■ **Extract**:
★ ★ ★
Conghaileach
30th March 2003, 14:34
As a complete side note to ths article, Richard Perle recently had to step down because of corruption charges. At least that's what I've heard. - CB
- - - - -
from: Radio Progreso
www.rprogreso.com
=================
The UN in the Throes of Death
By Eduardo Dimas
----------------------------------------
"Thank God the UN is dead."
-- Richard Perle, Advisor to the Pentagon
-----------------------------------------
The sentence above is the headline of an article by Richard
Perle published in the Spanish daily El Mundo, on March 22,
2003, when U.S., British and Australian armed forces bombed
Iraq at the same time that they invaded its territory
without the UN Security Council's approval; a fact that
makes this war totally illegal according to international
law. What will the balance be of dead and wounded and the
destruction of enormous material and historical wealth?
In the first paragraph of Perle's article the author gloats
over the fact that "Saddam's reign of terror is about to
end." Perle adds that "the Iraqi leader will soon
disappear, but he will not go down alone: in an ironic
farewell he'll take the UN with him. Well, not all of the
UN. The part that does good work will remain, the low risk
pacifying bureaucracies will stay, and the Hudson charlatan
will go on complaining sadly. What will die will be the
fantasy that the UN is the basis for a new world order. When
the rubble is examined it will be important to keep, and
even more, understand, the intellectual shipwreck of liberal
presumption that claimed that security can be obtained
through international law administered by international
institutions."
But if the UN disappears, who will watch over international
security? The United States and a group of allied or
satellite nations, such as Israel? For it's obvious that
"the intellectual shipwreck of liberal presumption" is the
work of the White House's aggressive policies.
My objective is not to refute Mr. Perle's article, which is
offensive enough for nations such as France, Russia, China,
Syria, Cameroon and Angola, whose only sin has been not to
accept orders from the United States to approve a war not
supported by the overwhelming majority of humanity. I'd
rather like to explain why the United Nations Organization
is dying amidst its own contradictions and the unilateral
policy of the planet's only superpower.
The UN is what its most powerful members want it to be. No
more, no less. And presently there is only one country that
pretends to exert its dominion and impose its interests on
the whole planet. Others would like to do likewise, but they
can't. So the fact that the UN is dying should be linked
directly to White House policies, particularly after 9/11,
when it sought to impose on the world its new concept of
pre-emptive war. The New York Times March 18 digital edition
states, "There is no space in the United Nations charter for
the President's anticipated self defense preventive
doctrine."
★ ★ ★
■ **Required action**: According to the article on the UN, in which Spanish daily did Richard Perle's piece appear on March 22, 2003?
★ ★ ★
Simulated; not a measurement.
{"material": "amorphous SiO₂/largely crystalline HfO₂ with an oxide layer of 75% Ba and 25% Sr", "family": "dipole layers between amorphous silica and largely crystalline hafnia", "design": {"dopant": "Sr", "codopant": "Ba", "share": 75}, "added_cations_1e14_per_cm2": {"Ba": 5.44, "Sr": 1.81}, "method": "Learned potentials made this structure. NEP89 quenched the two films, and PET-MAD relaxed them, and then, with every mass set to 25 u, melted the middle of the stack at 5000 K, held it at 3200 K for 4.5 ps, cooled it to 1400 K in 9 ps and then to 100 K, and relaxed it. r²SCAN at 500 eV (PAW, Γ point, dipole correction) then relaxed it for up to 12 steps, towards 0.12 eV/Å. Atoms tagged 0 stayed where the potentials put them, and those tagged 2 moved as one body. The undoped stacks' and crystalline oxides' values were calculated beforehand in the DFT code, with the same PAW files. A threshold shift is the vacuum step of a blank, which is the same stack with a layer of HfO₂, less this stack's.", "check_against_measurements": "This method missed its check: for six elements, differences between mean shifts were 0.32 V off, where 0.25 was allowed and predicting no change gives 0.44. That supports a large change's direction, and not its size. The other quantities are unchecked. No measured shift was compared for Ba. Measured with Sr alone, in other stacks: the most negative of five caps of unknown dose (Kirsch et al., Applied Physics Letters, 2008), whose shifts were 0.25 to 0.6 V in size (Sivasubramani et al., VLSI Symposium 2007).", "limits": "There is no silicon channel, gate metal or fixed charge, and the layer was put at the interface by hand. The potentials have no explicit long-range electrostatics. PET-MAD's energies favour large dipoles more than r²SCAN's do, so it probably exaggerates differences between layers. The slab's free faces can set its gap. The melt's height is fixed by an assumed volume for each oxide, which the added thickness mostly repeats.", "note": "This is one small glass. Its step scatters from glass to glass by 0.6 to 1.2 V, depending on the layer, so only the mean of many is a prediction. A state's shares are as the DFT code divides it among the atoms, and another division would give other shares.", "zero_of_the_shifts": "The blank only adds HfO₂ to HfO₂, which should shift nothing, yet its vacuum step lies 0.26 ± 0.05 V from that of the stack with no layer, for an unknown cause. So the zero of these shifts is unsure by about that much, and those from the blank were mostly more negative than the measured ones.", "threshold_shift_of_all_cells_V": {"mean": -1.369, "standard_error": 0.078, "cells": 128, "mean_from_the_stack_with_no_layer": -1.104}, "r2SCAN": {"vacuum_step_hafnia_less_silica_eV": 0.881, "slab_gap_eV": 3.051, "highest_filled_state_shares": {"O": 0.95, "Si": 0.0, "Hf": 0.05, "Ba": 0.0, "Sr": 0.0}, "lowest_empty_state_shares": {"O": 0.61, "Si": 0.38, "Hf": 0.0, "Ba": 0.01, "Sr": 0.0}, "threshold_shift_V": -2.147, "largest_force_left_eV_per_angstrom": 0.067, "dopants": {"Ba": {"effective_coordination_number": 5.7, "oxygen_bond_angstrom": 2.684, "share_of_its_oxygens_on_Si": 0.6, "share_of_its_oxygens_on_Hf": 0.5}, "Sr": {"effective_coordination_number": 5.43, "oxygen_bond_angstrom": 2.52, "share_of_its_oxygens_on_Si": 0.73, "share_of_its_oxygens_on_Hf": 0.36}}, "Si_O_Si_bridges": 42, "oxygens_on_one_Si": 12, "O_O_bonds": 0}, "structure_from_the_learned_potentials": {"cell_angstrom": [10.5, 10.5, 30.0], "elements": "O O Si O O O O O O Si Si O Si Si Si O O O Si O O O Si O O O Si Si O O Si O O O Si O Si O O Si O O O O O Si O Si O Si Si O O Si Si Si O O O O O Si O O O O Si Si O O O O Hf O O Hf Hf O O Hf O O O Hf O O O O O O O O O Hf O O O Hf Hf O O Hf O Hf O O Hf O Hf O Hf O O O Hf O Hf Hf O O O O O Hf Hf O Hf Hf Hf Hf O O O O O O Hf O O O O Hf O O Ba Ba O Sr Ba Ba Ba O Sr O O O O O Ba O", "tags": "0111101110000010111110111110000101101110001000100110001101101110110101012112212111112221121122221122211112222121211112222211211211111122112222221111111111111111", "positions_angstrom": [[4.499, 5.243, 8.314], [1.479, 2.478, 10.377], [5.806, 2.697, 11.172], [3.807, 8.562, 15.06], [1.575, 5.562, 12.649], [5.368, 9.921, 8.144], [4.6, 2.18, 12.25], [9.588, 8.202, 9.655], [8.503, 6.974, 11.33], [0.792, 3.009, 8.965], [7.914, 2.068, 6.69], [8.447, 5.785, 8.824], [2.76, 0.124, 5.95], [0.438, 2.083, 6.18], [9.344, 6.571, 9.914], [2.792, 8.955, 5.537], [4.532, 4.586, 13.694], [8.528, 0.495, 13.84], [1.697, 6.044, 11.118], [0.248, 5.914, 10.362], [2.231, 7.567, 11.127], [0.823, 3.657, 5.795], [3.772, 8.148, 10.983], [7.121, 2.936, 11.986], [4.2, 9.017, 12.217], [10.075, 1.132, 11.659], [1.222, 4.174, 13.429], [3.788, 9.513, 8.338], [1.086, 4.467, 8.246], [6.609, 2.054, 5.685], [2.963, 7.455, 6.367], [4.693, 6.854, 10.482], [4.731, 3.863, 6.06], [5.906, 1.367, 10.127], [4.336, 5.326, 9.916], [4.02, 1.155, 5.532], [4.029, 3.103, 13.545], [5.687, 7.286, 16.205], [1.614, 10.137, 14.52], [8.201, 5.135, 7.367], [9.337, 1.757, 5.937], [6.716, 5.608, 6.798], [3.275, 0.399, 16.323], [8.079, 3.522, 7.394], [2.84, 0.066, 7.569], [6.01, 0.874, 8.56], [5.242, 4.117, 10.512], [5.057, 2.26, 6.218], [9.622, 5.495, 6.596], [9.02, 8.552, 11.166], [10.465, 2.628, 11.184], [3.342, 8.028, 7.844], [1.396, 0.926, 5.49], [5.08, 5.308, 6.785], [3.946, 1.876, 16.451], [2.604, 9.552, 15.641], [7.493, 1.018, 7.881], [2.836, 2.924, 17.046], [10.489, 3.544, 12.5], [1.676, 6.366, 6.384], [2.383, 3.003, 13.279], [9.172, 0.054, 12.494], [9.819, 3.15, 9.784], [4.261, 6.503, 5.987], [3.513, 9.402, 9.909], [0.928, 4.448, 14.954], [0.707, 5.04, 6.734], [5.484, 8.422, 15.026], [0.707, 1.94, 7.762], [2.78, 5.117, 10.343], [5.08, 1.998, 7.831], [6.18, 7.941, 13.681], [9.078, 4.586, 22.971], [0.537, 2.311, 18.744], [5.63, 4.764, 20.712], [3.826, 1.999, 24.077], [7.326, 2.0, 24.079], [3.712, 4.905, 18.779], [5.575, 5.948, 24.452], [2.018, 8.733, 18.96], [1.985, 9.998, 20.872], [7.091, 2.559, 19.345], [2.057, 7.324, 20.54], [9.168, 8.817, 19.072], [0.322, 8.722, 22.695], [9.079, 3.144, 24.501], [3.826, 8.722, 22.692], [10.085, 9.138, 12.285], [8.917, 2.856, 17.148], [3.83, 6.0, 22.493], [0.373, 4.826, 18.751], [8.03, 9.844, 11.396], [7.32, 8.72, 22.694], [9.071, 9.834, 22.978], [7.324, 6.002, 22.493], [9.072, 0.7, 24.451], [2.033, 4.803, 20.815], [0.316, 6.162, 20.317], [5.574, 9.838, 22.981], [7.331, 3.471, 22.685], [2.075, 3.141, 24.495], [0.377, 0.908, 20.33], [3.368, 10.258, 18.817], [2.192, 3.474, 19.256], [8.267, 5.756, 15.393], [0.326, 6.002, 22.492], [5.579, 4.588, 22.97], [5.575, 0.703, 24.458], [0.323, 7.245, 24.081], [9.086, 10.024, 20.853], [3.825, 7.246, 24.081], [5.609, 0.019, 20.721], [9.07, 8.39, 24.506], [5.713, 4.645, 16.952], [7.161, 6.074, 16.894], [4.102, 2.548, 19.569], [7.318, 6.112, 20.431], [0.324, 1.998, 24.075], [2.074, 5.946, 24.448], [3.828, 3.47, 22.683], [2.074, 0.699, 24.448], [0.322, 0.751, 22.492], [8.955, 7.351, 20.463], [5.555, 3.684, 18.725], [7.321, 7.246, 24.082], [0.285, 7.52, 18.712], [9.188, 3.463, 18.985], [2.074, 9.833, 22.976], [7.494, 0.872, 20.344], [3.868, 6.328, 20.205], [7.807, 10.363, 18.615], [5.743, 7.281, 20.1], [9.209, 2.054, 20.496], [0.278, 10.076, 18.779], [3.832, 0.751, 22.494], [2.074, 8.389, 24.504], [3.68, 0.804, 20.424], [2.015, 2.06, 20.723], [7.322, 0.752, 22.495], [0.326, 3.471, 22.681], [5.571, 8.392, 24.51], [2.078, 4.585, 22.97], [9.075, 5.948, 24.45], [5.577, 3.146, 24.496], [6.944, 5.482, 13.159], [10.495, 6.584, 16.288], [1.828, 8.671, 16.765], [6.096, 10.367, 12.936], [2.238, 0.198, 12.201], [5.518, 9.148, 18.158], [3.554, 5.72, 16.243], [3.566, 7.488, 18.544], [7.378, 1.215, 16.348], [9.121, 4.808, 20.833], [5.308, 1.94, 17.31], [8.154, 7.69, 17.704], [4.347, 2.189, 14.858], [6.038, 9.883, 15.45], [0.573, 1.898, 16.15], [7.593, 5.065, 18.695]]}, "structure_after_r2SCAN": {"cell_angstrom": [10.5, 10.5, 30.0], "elements": "O O Si O O O O O O Si Si O Si Si Si O O O Si O O O Si O O O Si Si O O Si O O O Si O Si O O Si O O O O O Si O Si O Si Si O O Si Si Si O O O O O Si O O O O Si Si O O O O Hf O O Hf Hf O O Hf O O O Hf O O O O O O O O O Hf O O O Hf Hf O O Hf O Hf O O Hf O Hf O Hf O O O Hf O Hf Hf O O O O O Hf Hf O Hf Hf Hf Hf O O O O O O Hf O O O O Hf O O Ba Ba O Sr Ba Ba Ba O Sr O O O O O Ba O", "tags": "0111101110000010111110111110000101101110001000100110001101101110110101012112212111112221121122221122211112222121211112222211211211111122112222221111111111111111", "positions_angstrom": [[4.499, 5.243, 8.314], [1.46, 2.408, 10.348], [5.891, 2.646, 11.124], [4.055, 8.058, 15.003], [1.63, 5.422, 12.628], [5.368, 9.921, 8.144], [4.767, 2.045, 12.2], [9.522, 8.17, 9.673], [8.492, 6.891, 11.35], [0.792, 3.009, 8.965], [7.914, 2.068, 6.69], [8.447, 5.785, 8.824], [2.76, 0.124, 5.95], [0.438, 2.083, 6.18], [9.342, 6.538, 9.938], [2.792, 8.955, 5.537], [4.643, 4.247, 13.84], [8.514, 0.401, 13.839], [1.72, 5.986, 11.121], [0.261, 5.908, 10.375], [2.266, 7.507, 11.158], [0.823, 3.657, 5.795], [3.81, 8.094, 10.985], [7.272, 2.933, 11.796], [4.231, 8.956, 12.223], [9.993, 1.062, 11.588], [1.344, 3.99, 13.375], [3.788, 9.513, 8.338], [1.086, 4.467, 8.246], [6.609, 2.054, 5.685], [2.963, 7.455, 6.367], [4.712, 6.806, 10.465], [4.731, 3.863, 6.06], [5.945, 1.331, 10.096], [4.353, 5.281, 9.92], [4.02, 1.155, 5.532], [4.1, 2.814, 13.514], [6.008, 6.659, 15.963], [1.776, 9.531, 14.498], [8.201, 5.135, 7.367], [9.337, 1.757, 5.937], [6.716, 5.608, 6.798], [3.451, -0.13, 16.245], [8.079, 3.522, 7.394], [2.84, 0.066, 7.569], [6.01, 0.874, 8.56], [5.246, 4.064, 10.507], [5.057, 2.26, 6.218], [9.622, 5.495, 6.596], [8.928, 8.488, 11.183], [10.446, 2.552, 11.157], [3.342, 8.028, 7.844], [1.396, 0.926, 5.49], [5.08, 5.308, 6.785], [4.104, 1.35, 16.314], [2.825, 8.994, 15.602], [7.493, 1.018, 7.881], [3.016, 2.383, 16.951], [10.55, 3.417, 12.501], [1.676, 6.366, 6.384], [2.476, 2.81, 13.12], [9.083, 0.008, 12.446], [9.82, 3.158, 9.777], [4.261, 6.503, 5.987], [3.526, 9.356, 9.91], [1.16, 4.184, 14.924], [0.707, 5.04, 6.734], [5.723, 7.929, 14.957], [0.707, 1.94, 7.762], [2.788, 5.074, 10.307], [5.08, 1.998, 7.831], [6.342, 7.693, 13.507], [9.356, 3.814, 22.888], [0.789, 1.579, 18.653], [5.93, 3.989, 20.625], [4.104, 1.227, 23.994], [7.604, 1.228, 23.996], [3.974, 4.191, 18.747], [5.853, 5.176, 24.369], [2.29, 8.038, 18.934], [2.268, 9.27, 20.773], [7.342, 1.772, 19.133], [2.317, 6.603, 20.494], [9.444, 8.091, 19.043], [0.6, 7.95, 22.612], [9.357, 2.372, 24.418], [4.104, 7.95, 22.609], [10.019, 9.101, 12.257], [9.201, 2.287, 17.05], [4.108, 5.228, 22.41], [0.67, 4.091, 18.708], [7.924, 9.769, 11.408], [7.598, 7.948, 22.611], [9.349, 9.062, 22.896], [7.602, 5.23, 22.41], [9.35, -0.072, 24.368], [2.321, 4.075, 20.744], [0.599, 5.433, 20.249], [5.852, 9.066, 22.898], [7.608, 2.7, 22.602], [2.353, 2.369, 24.412], [0.641, 0.194, 20.261], [3.67, 9.534, 18.722], [2.453, 2.752, 19.178], [8.51, 5.148, 15.295], [0.604, 5.23, 22.409], [5.857, 3.816, 22.887], [5.853, -0.069, 24.375], [0.601, 6.473, 23.998], [9.352, 9.298, 20.78], [4.102, 6.474, 23.998], [5.883, -0.703, 20.614], [9.348, 7.618, 24.423], [5.915, 4.099, 16.922], [7.42, 5.418, 16.812], [4.381, 1.795, 19.408], [7.592, 5.358, 20.367], [0.602, 1.226, 23.992], [2.352, 5.174, 24.365], [4.106, 2.698, 22.6], [2.352, -0.073, 24.365], [0.6, -0.021, 22.409], [9.225, 6.605, 20.394], [5.813, 3.016, 18.636], [7.599, 6.474, 24.0], [0.566, 6.799, 18.634], [9.475, 2.776, 18.93], [2.352, 9.061, 22.893], [7.76, 0.161, 20.279], [4.117, 5.587, 20.181], [8.073, 9.62, 18.577], [6.006, 6.526, 20.067], [9.462, 1.337, 20.414], [0.536, 9.344, 18.729], [4.11, -0.021, 22.411], [2.352, 7.617, 24.421], [3.961, 0.087, 20.333], [2.293, 1.334, 20.629], [7.6, -0.02, 22.412], [0.604, 2.699, 22.598], [5.849, 7.621, 24.427], [2.356, 3.813, 22.887], [9.353, 5.176, 24.367], [5.855, 2.374, 24.413], [7.054, 5.213, 13.194], [10.664, 6.326, 16.085], [2.128, 8.059, 16.724], [6.034, 10.224, 13.188], [2.142, -0.052, 12.273], [5.803, 8.376, 18.164], [3.721, 5.217, 16.315], [3.83, 6.771, 18.51], [7.656, 0.571, 16.545], [9.385, 4.063, 20.74], [5.517, 1.456, 17.045], [8.417, 7.01, 17.625], [4.299, 1.661, 14.66], [6.272, 9.338, 15.532], [0.77, 1.507, 16.02], [7.872, 4.36, 18.6]]}, "run_times": ["melt and quench of 2 cells with the learned potential PET-MAD, 64 runs (160 atoms): 3,698 to 8,943 s each on 4 vCPUs (AMD EPYC, Intel Xeon).", "r²SCAN relaxation, 128 runs (160 atoms): 133 to 767 s each on 16 vCPUs (AMD EPYC, Intel Xeon).", "HSE06 single point, 4 runs (160 atoms): 456 to 1,087 s each on 16 vCPUs (AMD EPYC, Intel Xeon)."]}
0.6929], ["Zn", 0.1897, 0.1657, 0.3854], ["Zn", 0.4317, 0.3243, 0.5875], ["Zn", 0.223, 0.0334, 0.2309], ["Zn", 0.1213, 0.5471, 0.571], ["Zn", 0.4868, 0.7132, 0.4122], ["O", 0.7842, 0.1281, 0.4921], ["Zn", 0.468, 0.8235, 0.5746], ["Ti", 0.1574, 0.2865, 0.6072], ["O", 0.8579, 0.4487, 0.7947], ["Zn", 0.6992, 0.0363, 0.5548], ["O", 0.8251, 0.4076, 0.6606], ["O", 0.8591, 0.9359, 0.325], ["Ti", 0.3091, 0.3188, 0.7833], ["O", 0.3675, 0.6256, 0.8854], ["Zn", 0.081, 0.1698, 0.4901], ["N", 0.6031, 0.948, 0.6209], ["Zn", 0.0596, 0.5483, 0.3508], ["Zn", 0.0531, 0.9076, 0.4699], ["O", 0.0481, 0.1645, 0.5634], ["O", 0.1768, 0.5636, 0.7137], ["Zn", 0.7149, 0.6203, 0.3997], ["Zn", 0.7278, 0.5044, 0.7464], ["O", 0.0673, 0.3117, 0.4539], ["O", 0.5224, 0.4828, 0.5529], ["Zn", 0.2616, 0.9437, 0.7525], ["O", 0.1876, 0.1579, 0.7826], ["O", 0.0928, 0.4007, 0.6175], ["O", 0.8177, 0.341, 0.4295], ["Zn", 0.1217, 0.6748, 0.465], ["O", 0.7726, 0.9315, 0.5257], ["Zn", 0.4664, 0.4842, 0.4331], ["O", 0.8393, 0.1671, 0.6782], ["Zn", 0.909, 0.6388, 0.5387], ["Zn", 0.2603, 0.5478, 0.6534], ["O", 0.6608, 0.8455, 0.4429], ["N", 0.6228, 0.0857, 0.7264], ["Ti", 0.5384, 0.1628, 0.7581], ["Zn", 0.3863, 0.9548, 0.8595], ["O", 0.2019, 0.6584, 0.2994], ["O", 0.1755, 0.0498, 0.5092], ["Ti", 0.9402, 0.3654, 0.8174], ["O", 0.215, 0.4134, 0.2742], ["Zn", 0.213, 0.487, 0.8674], ["O", 0.3713, 0.3483, 0.7198], ["Ti", 0.6706, 0.5903, 0.5929], ["O", 0.8392, 0.655, 0.6253], ["Ti", 0.4793, 0.7533, 0.8499], ["Ti", 0.7996, 0.0051, 0.4544], ["Zn", 0.4029, 0.5446, 0.565], ["O", 0.9563, 0.5271, 0.5798], ["O", 0.3423, 0.0275, 0.4561], ["O", 0.3357, 0.4467, 0.6308], ["O", 0.7993, 0.6279, 0.8044], ["Zn", 0.259, 0.8016, 0.6241], ["O", 0.2383, 0.2333, 0.4513], ["Ti", 0.6718, 0.1038, 0.6479], ["Ti", 0.4889, 0.5005, 0.6808], ["O", 0.8313, 0.1058, 0.3985], ["O", 0.6916, 0.4613, 0.374], ["N", 0.1319, 0.6925, 0.393], ["Zn", 0.2853, 0.9998, 0.3854], ["O", 0.1078, 0.2048, 0.6683], ["Ti", 0.3485, 0.1759, 0.4695], ["Zn", 0.2084, 0.7753, 0.259], ["N", 0.1265, 0.7826, 0.7778], ["O", 0.776, 0.2136, 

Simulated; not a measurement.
{"formula": "Tl2VHCl6", "space_group": "P2_1/c", "property": "a calculation that gave no result", "of": {"calculation": "magnetocrystalline anisotropy", "settings": {"functional": "r2SCAN", "self-consistent": false}}, "method": {"name": "magnetocrystalline anisotropy, for the crystal as relaxed in r²SCAN+U+rVV10 (U = 1 eV on V)", "program": "dft"}, "notes": ["The remaining notes are on the crystal's structure and ground state.", "In our tests on five chlorides and bromides, the gap in r²SCAN with a U was up to 1.5 eV too narrow.", "r²SCAN+U+rVV10 can choose the wrong magnetic order, or give one to a crystal that really has none."], "caution": "The crystal's structure or ground state is in some doubt; see the notes after the results.", "structure": {"cell": {"a": 6.26, "b": 10.401, "c": 8.528, "beta": 112.72}, "sites": [["Tl", "4e", 0.4852, 0.2148, 0.6136], ["V", "2a", 0, 0, 0], ["H", "2b", 0.5, 0, 0], ["Cl", "4e", 0.11, 0.7192, 0.5338], ["Cl", "4e", 0.2675, 0.0382, 0.8549], ["Cl", "4e", 0.2864, 0.0502, 0.2693]], "relaxed_in": "r²SCAN+U+rVV10 (U = 1 eV on V)", "starting_structure": "a calculated one from the Alexandria database"}, "ground_state": {"method": "r²SCAN+U+rVV10", "program": "dft", "energy_above_hull_meV_per_atom": 29, "magnetic_order": "ferromagnetic", "kind_of_order_is_decided_in_this_method": false}, "notes_on_the_results": {"notes": ["The anisotropy is not settled, since second variation comes out unstable, and self-consistent runs alone aren't made for an order of so low a symmetry. The finest k-mesh has 40 points, with a smearing of 0.05 eV. An unstable response may be the method's fault, or the calculated collinear order may be no minimum.", "The remaining notes are on the crystal's structure and ground state.", "The crystal's relaxation moved far from the starting structure.", "The magnetic order is undecided, since the lowest states are too close to rank with confidence.", "The gap depends on the order: in r²SCAN+U+rVV10 and on the same k-points, another state, with opposed spins and no net moment, has a gap that is 0.09 eV wider."]}, "run_times": {"this_calculation": ["r²SCAN single point with force-theorem magnetic anisotropy, stopped by an error, 3 runs (20 atoms, 24 k-points, spin-polarised): 29 to 70 s each on 16 vCPUs, summing to 2.5 min.", "r²SCAN single point (20 atoms, 24 k-points, spin-polarised): 2.1 min on 4 vCPUs (Intel Xeon).", "r²SCAN single point (20 atoms, 40 k-points, spin-polarised): 18 s on 16 vCPUs (AMD EPYC).", "pymatgen, Ewald sums of magnetic dipoles: 1 s on 4 vCPUs (Intel Xeon).", "Together these used 52 vCPU-minutes."]}}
★ ★ ★
■ **Reply to the task**: El Mundo